(Text shown)

[Date Prev][Date Next][Thread Prev][Thread Next][Date Index][Thread Index]

Re: [PATCH for 4-21 v4] xen/riscv: identify specific ISA supported by cpu

To: Jan Beulich <jbeulich@xxxxxxxx>
From: Oleksii Kurochko <oleksii.kurochko@xxxxxxxxx>
Date: Wed, 5 Feb 2025 20:00:58 +0100
Cc: Alistair Francis <alistair.francis@xxxxxxx>, Bob Eshleman <bobbyeshleman@xxxxxxxxx>, Connor Davis <connojdavis@xxxxxxxxx>, Andrew Cooper <andrew.cooper3@xxxxxxxxxx>, Anthony PERARD <anthony.perard@xxxxxxxxxx>, Michal Orzel <michal.orzel@xxxxxxx>, Julien Grall <julien@xxxxxxx>, Roger Pau Monné <roger.pau@xxxxxxxxxx>, Stefano Stabellini <sstabellini@xxxxxxxxxx>, xen-devel@xxxxxxxxxxxxxxxxxxxx
Delivery-date: Wed, 05 Feb 2025 19:01:19 +0000
List-id: Xen developer discussion <xen-devel.lists.xenproject.org>

On 2/4/25 12:47 PM, Jan Beulich wrote:

On 04.02.2025 08:20, Oleksii Kurochko wrote:

+/*
+ * The canonical order of ISA extension names in the ISA string is defined in
+ * chapter 27 of the unprivileged specification.

(End Text shown)

■ Try it
According to the email thread on the xen/riscv patch, which chapter of the unprivileged specification defines the canonical order of ISA extension names in the ISA string?

(Dataset excerpt)

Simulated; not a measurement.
{"formula": "MgCu3Zn9", "space_group": "C2/m", "property": "relaxed structure and formation energy", "method": {"name": "r²SCAN", "program": "dft", "known_error": "On alloys and other crystals with few anions or none in our tests, it missed measured formation enthalpies by 0.05 eV per atom and volumes by 1.5% on average. Its competing phases and elements may have used any of our builds. Put on one zero, their energies agreed within 0.13 meV per atom in nine of ten, but about one magnetic run in fifty ended in another state."}, "notes": ["A learned potential took the relaxation's first steps, and DFT finished it. No distortion of lower symmetry was looked for, except any that an order of spins or orbitals brings, so the crystal may be unstable against one.", "The hull is built from a list of measured and predicted phases of these elements, in the same method. Most of those were relaxed by a learned potential and then loosely by DFT, which in a few left the potential's cell as it was.", "In our tests the cohesive energies of 22 transition metals missed by 0.4 eV per atom on average, and a compound carries its elements' errors in proportion.", "The states at the Fermi level are averaged over about 0.1 eV.", "A label such as Cu1 counts that element's sites, in the structure's order.", "The formation energy is relative to hcp Mg, fcc Cu and hcp Zn.", "Our list of phases has no other structure of this formula, so none was compared."], "structure": {"cell": {"a": 4.994, "b": 12.09, "c": 6.535, "beta": 111.8}, "sites": [["Mg", "2a", 0, 0, 0], ["Cu", "2c", 0, 0, 0.5], ["Cu", "4e", 0.25, 0.25, 0], ["Zn", "2d", 0, 0.5, 0.5], ["Zn", "8j", 0.1114, 0.3899, 0.2166], ["Zn", "8j", 0.1616, 0.1755, 0.3434]], "relaxed_in": "r²SCAN", "before_relaxation": {"source": "a calculated one from the Alexandria database", "space_group": "C2/m", "cell": {"a": 5.043, "b": 12.284, "c": 6.624, "beta": 110.43}, "sites": [["Mg", "2a", 0, 0, 0], ["Cu", "2c", 0, 0, 0.5], ["Cu", "4e", 0.25, 0.25, 0], ["Zn", "2d", 0, 0.5, 0.5], ["Zn", "8j", 0.1101, 0.391, 0.2141], ["Zn", "8j", 0.1543, 0.1764, 0.3429]]}}, "values": {"formation_energy_eV_per_atom": -0.092, "energy_above_hull_meV_per_atom": 28, "cohesive_energy_eV_per_atom": 2.14, "band_gap_eV": 0.0, "states_at_fermi_level_per_eV_per_atom": 0.26, "unenhanced_sommerfeld_coefficient_mJ_per_K2_per_mol_of_atoms": 0.6, "density_g_per_cm3": 7.28, "volume_Å3_per_atom": 14.09, "magnetic_order": "none", "dimensions_of_bonding": 3, "is_polar": false, "nearest_neighbours_Å": {"Cu–Zn": 2.46, "Mg–Zn": 2.97}, "neighbours": {"Mg": "14 Zn at 2.97 to 3.29 Å and 6 Cu at 3.27 Å", "Cu1": "10 Zn (2 at 2.50, 4 at 2.51 and 4 at 2.61 Å) and 2 Mg at 3.27 Å [icosahedron]", "Cu2": "8 Zn at 2.46 to 2.60 Å, 2 Cu at 2.50 Å and 2 Mg at 3.27 Å [icosahedron]", "Zn1": "2 Cu at 2.50 Å, 8 Zn (4 at 2.50 and 4 at 2.67 Å) and 2 Mg at 3.29 Å [distorted icosahedron]", "Zn2": "3 Cu (1 at 2.46, 1 at 2.49 and 1 at 2.51 Å), 7 Zn at 2.50 to 2.78 Å and 2 Mg at 3.10 and 3.14 Å [distorted icosahedron]", "Zn3": "3 Cu (1 at 2.58, 1 at 2.60 and 1 at 2.61 Å), 9 Zn at 2.62 to 3.08 Å and 1 Mg at 2.97 Å"}, "lowest_mixture_of_other_formulas": [{"formula": "Cu17Zn35", "space_group": "P1", "share_of_atoms": 0.706, "formation_energy_eV_per_atom": -0.115, "structure_is_from": "the Materials Project"}, {"formula": "MgZn2", "space_group": "P6_3/mmc", "share_of_atoms": 0.176, "formation_energy_eV_per_atom": -0.165, "structure_is_from": "the Materials Project"}, {"formula": "Mg2Zn11", "space_group": "Pm-3", "share_of_atoms": 0.118, "formation_energy_eV_per_atom": -0.084, "structure_is_from": "the Materials Project"}], "energy_above_that_mixture_meV_per_atom": 28}, "notes_on_the_results": {"notes": ["The relaxed crystal is itself among the listed phases, one from Alexandria.", "No lower state came from starting with parallel spins."]}, "run_times": {"relaxation_and_ground_state": ["The learned potential PET-MAD, first guess at the structure, which DFT may not use (13 atoms): 13 s on 4 vCPUs (Intel Xeon).", "r²SCAN single point, 2 runs (13 atoms): 18 s (48 k-points, spin-polarised) and 28 s (192 k-points, light settings) on 4 vCPUs (Intel Xeon).", "r²SCAN single point, 3 runs (13 atoms): from 9 s (192 k-points, spin-polarised, light settings) to 17 s (480 k-points) on 16 vCPUs, summing to 37 s.", "r²SCAN relaxation, 2 runs (13 atoms, 4 steps): 17 s (240 k-points) and 20 s (480 k-points) on 16 vCPUs (AMD EPYC).", "r²SCAN single point with band energies (13 atoms, 288 k-points, bands at 338 k-points): 23 s on 16 vCPUs (AMD EPYC).", "Together these used 30 vCPU-minutes."]}}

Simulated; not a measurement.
{"formula": "C12H8CuN6O7", "space_group": "C2/c", "property": "electric field gradients and quadrupole couplings", "method": {"name": "r²SCAN+rVV10", "program": "dft", "known_error": "In our tests on 74 crystals, none a known magnet or with a U, 83 quadrupole couplings lay typically 10% from the measured ones, but small ones can be far off, and in four salts with nearly degenerate d orbitals Fe's Mössbauer splittings were mostly 1.6 to 3 times too large."}, "notes": ["The gradients are for atoms at rest. Vzz is the tensor's principal value of largest size. A coupling is the size of eQVzz/h, for the isotope's tabulated quadrupole moment Q (Stone, IAEA, INDC(NDS)-0833, 2021). A site's number counts its element's sites in the structure's order.", "The gradients are those of the magnetic state, whose order, uneven filling of the orbitals or slight distortion can give a site a gradient or an asymmetry that the structure's symmetry forbids. Where it makes a site's atoms differ, the largest is given. An NQR line leaves out the hyperfine field of that order, which would split it.", "Our tests had no ²H, and no ¹⁴N in a molecule. Where water or a CH₃, NH₃ or NH₄ group turns, a measured coupling is an average, and can be far smaller.", "The remaining notes are on the crystal's structure and ground state.", "Without a U, the gap in r²SCAN+rVV10 of a compound with moments on an open d shell can be several times too narrow.", "r²SCAN+rVV10 can choose the wrong magnetic order, or give one to a crystal that really has none."], "caution": "Some of these results are doubtful; see the notes after them.", "structure": {"cell": {"a": 13.742, "b": 9.064, "c": 12.082, "beta": 112.01}, "sites": [["Cu", "4a", 0, 0, 0], ["C", "8f", 0.0273, 0.2372, 0.1795], ["C", "8f", 0.067, 0.2927, 0.0922], ["C", "8f", 0.1008, 0.2369, 0.9234], ["C", "8f", 0.1125, 0.4313, 0.1016], ["C", "8f", 0.1489, 0.3725, 0.928], ["C", "8f", 0.1552, 0.4709, 0.0185], ["O", "4e", 0, 0.3304, 0.25], ["O", "8f", 0.1427, 0.2177, 0.6881], ["O", "8f", 0.1456, 0.074, 0.5434], ["O", "8f", 0.2203, 0.2912, 0.3601], ["N", "8f", 0.0174, 0.0995, 0.2034], ["N", "8f", 0.0614, 0.1977, 0.0046], ["N", "8f", 0.19, 0.1699, 0.6268], ["H", "8f", 0.0939, 0.157, 0.8541], ["H", "8f", 0.1155, 0.5049, 0.1733], ["H", "8f", 0.1827, 0.3981, 0.8626], ["H", "8f", 0.1945, 0.4243, 0.524]], "relaxed_in": "r²SCAN+rVV10", "starting_structure": "a measured one from the Crystallography Open Database"}, "values": {"sites": {"Cu": {"Vzz_1e21_V_per_m2": -10.6, "asymmetry": 0.33, "Vzz_axis": "at 87° to its shortest bond (to N)", "isotope": "63Cu", "quadrupole_coupling_size_MHz": 56.1, "highest_NQR_line_MHz": 28.6}, "C1": {"Vzz_1e21_V_per_m2": -3.09, "asymmetry": 0.6}, "C2": {"Vzz_1e21_V_per_m2": -1.9, "asymmetry": 0.72}, "C3": {"Vzz_1e21_V_per_m2": 3.21, "asymmetry": 0.94}, "C4": {"Vzz_1e21_V_per_m2": 3.06, "asymmetry": 0.26}, "C5": {"Vzz_1e21_V_per_m2": 3.37, "asymmetry": 0.09}, "C6": {"Vzz_1e21_V_per_m2": 4.28, "asymmetry": 0.13}, "O1": {"Vzz_1e21_V_per_m2": 13.2, "asymmetry": 0.13, "isotope": "17O", "quadrupole_coupling_size_MHz": 8.19, "highest_NQR_line_MHz": 2.45}, "O2": {"Vzz_1e21_V_per_m2": -20.9, "asymmetry": 0.99, "isotope": "17O", "quadrupole_coupling_size_MHz": 12.9, "highest_NQR_line_MHz": 3.42}, "O3": {"Vzz_1e21_V_per_m2": 21.9, "asymmetry": 0.3, "isotope": "17O", "quadrupole_coupling_size_MHz": 13.6, "highest_NQR_line_MHz": 4.01}, "O4": {"Vzz_1e21_V_per_m2": 20.9, "asymmetry": 0.97, "isotope": "17O", "quadrupole_coupling_size_MHz": 12.9, "highest_NQR_line_MHz": 3.44}, "N1": {"Vzz_1e21_V_per_m2": -8.83, "asymmetry": 0.53, "isotope": "14N", "quadrupole_coupling_size_MHz": 4.36, "highest_NQR_line_MHz": 3.85}, "N2": {"Vzz_1e21_V_per_m2": -5.67, "asymmetry": 0.04, "isotope": "14N", "quadrupole_coupling_size_MHz": 2.8, "highest_NQR_line_MHz": 2.13}, "N3": {"Vzz_1e21_V_per_m2": 0.97, "asymmetry": 0.1, "isotope": "14N", "quadrupole_coupling_size_MHz": 0.479, "highest_NQR_line_MHz": 0.371}, "H1": {"Vzz_1e21_V_per_m2": 2.75, "asymmetry": 0.07, "isotope": "2H", "quadrupole_coupling_size_MHz": 0.19, "highest_NQR_line_MHz": 0.146}, "H2": {"Vzz_1e21_V_per_m2": 2.86, "asymmetry": 0.05, "isotope": "2H", "quadrupole_coupling_size_MHz": 0.198, "highest_NQR_line_MHz": 0.151}, "H3": {"Vzz_1e21_V_per_m2": 2.89, "asymmetry": 0.03, "isotope": "2H", "quadrupole_coupling_size_MHz": 0.2, "highest_NQR_line_MHz": 0.151}, "H4": {"Vzz_1e21_V_per_m2": 2.77, "asymmetry": 0.03, "isotope": "2H", "quadrupole_coupling_size_MHz": 0.191, "highest_NQR_line_MHz": 0.145}}}, "ground_state": {"method": "r²SCAN+rVV10", "program": "dft", "energy_above_hull_meV_per_atom": 479, "magnetic_order": "ferromagnetic", "kind_of_order_is_decided_in_this_method": false}, "notes_on_the_results": {"notes": ["By Löwdin's projections, Cu's d orbitals hold 9.31 electrons, and dxy + dx²−y² − (dxz + dyz)/2 − dz² is −0.58, with z along the axis of Vzz. These counts move charge from anions to cations, so they compare only between sites with like neighbours, and to about 0.03 electron. A positive imbalance makes Vzz more positive, but uneven p orbitals, which aren't counted, often outweigh it.", "Where the asymmetry is near 1, Vzz's sign and axis say little.", "The remaining notes are on the crystal's structure and ground state.", "The magnetic order is undecided, since the lowest states are too close to rank with confidence."]}, "run_times": {"this_property": ["r²SCAN+rVV10 single point with electric field gradients (68 atoms, 63 k-points, spin-polarised): 66 s on 16 vCPUs (AMD EPYC).", "r²SCAN+rVV10 single point (68 atoms, 63 k-points, spin-polarised): 1.7 min on 16 vCPUs (AMD EPYC).", "Together these used 45 vCPU-minutes."]}}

(End Dataset excerpt)

■ Response for this exercise
Chapter 27